> _INSTRUCTIONS FOR THE TASK_
Word for word, retype the records below.

> _Collected data entries_
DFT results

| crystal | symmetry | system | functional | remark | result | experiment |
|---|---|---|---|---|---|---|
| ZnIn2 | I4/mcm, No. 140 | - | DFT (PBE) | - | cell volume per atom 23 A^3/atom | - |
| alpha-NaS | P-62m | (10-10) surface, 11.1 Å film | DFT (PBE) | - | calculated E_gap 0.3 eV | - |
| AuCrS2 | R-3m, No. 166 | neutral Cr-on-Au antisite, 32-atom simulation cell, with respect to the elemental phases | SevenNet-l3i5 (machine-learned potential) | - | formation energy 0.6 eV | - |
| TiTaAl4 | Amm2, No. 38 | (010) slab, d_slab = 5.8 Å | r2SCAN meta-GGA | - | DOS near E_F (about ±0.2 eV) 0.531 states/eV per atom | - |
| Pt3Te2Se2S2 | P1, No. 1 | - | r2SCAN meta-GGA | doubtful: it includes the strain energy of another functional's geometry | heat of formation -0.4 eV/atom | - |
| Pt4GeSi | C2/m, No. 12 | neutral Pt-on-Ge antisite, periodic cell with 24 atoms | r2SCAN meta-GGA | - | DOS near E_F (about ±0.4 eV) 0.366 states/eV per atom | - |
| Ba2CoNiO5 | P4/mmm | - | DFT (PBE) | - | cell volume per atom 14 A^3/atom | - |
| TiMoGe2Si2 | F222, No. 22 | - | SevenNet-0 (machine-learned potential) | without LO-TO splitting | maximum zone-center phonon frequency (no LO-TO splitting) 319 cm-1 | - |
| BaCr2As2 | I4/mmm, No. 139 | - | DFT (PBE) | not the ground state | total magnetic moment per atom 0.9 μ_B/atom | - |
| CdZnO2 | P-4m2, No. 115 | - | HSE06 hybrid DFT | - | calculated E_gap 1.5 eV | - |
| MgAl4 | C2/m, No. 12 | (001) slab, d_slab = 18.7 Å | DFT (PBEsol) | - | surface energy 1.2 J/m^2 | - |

> _RESULT OF THIS TASK_
DFT results

| crystal | symmetry | system | functional | remark | result | experiment |
|---|---|---|---|---|---|---|
| ZnIn2 | I4/mcm, No. 140 | - | DFT (PBE) | - | cell volume per atom 23 A^3/atom | - |
| alpha-NaS | P-62m | (10-10) surface, 11.1 Å film | DFT (PBE) | - | calculated E_gap 0.3 eV | - |
| AuCrS2 | R-3m, No. 166 | neutral Cr-on-Au antisite, 32-atom simulation cell, with respect to the elemental phases | SevenNet-l3i5 (machine-learned potential) | - | formation energy 0.6 eV | - |
| TiTaAl4 | Amm2, No. 38 | (010) slab, d_slab = 5.8 Å | r2SCAN meta-GGA | - | DOS near E_F (about ±0.2 eV) 0.531 states/eV per atom | - |
| Pt3Te2Se2S2 | P1, No. 1 | - | r2SCAN meta-GGA | doubtful: it includes the strain energy of another functional's geometry | heat of formation -0.4 eV/atom | - |
| Pt4GeSi | C2/m, No. 12 | neutral Pt-on-Ge antisite, periodic cell with 24 atoms | r2SCAN meta-GGA | - | DOS near E_F (about ±0.4 eV) 0.366 states/eV per atom | - |
| Ba2CoNiO5 | P4/mmm | - | DFT (PBE) | - | cell volume per atom 14 A^3/atom | - |
| TiMoGe2Si2 | F222, No. 22 | - | SevenNet-0 (machine-learned potential) | without LO-TO splitting | maximum zone-center phonon frequency (no LO-TO splitting) 319 cm-1 | - |
| BaCr2As2 | I4/mmm, No. 139 | - | DFT (PBE) | not the ground state | total magnetic moment per atom 0.9 μ_B/atom | - |
| CdZnO2 | P-4m2, No. 115 | - | HSE06 hybrid DFT | - | calculated E_gap 1.5 eV | - |
| MgAl4 | C2/m, No. 12 | (001) slab, d_slab = 18.7 Å | DFT (PBEsol) | - | surface energy 1.2 J/m^2 | - |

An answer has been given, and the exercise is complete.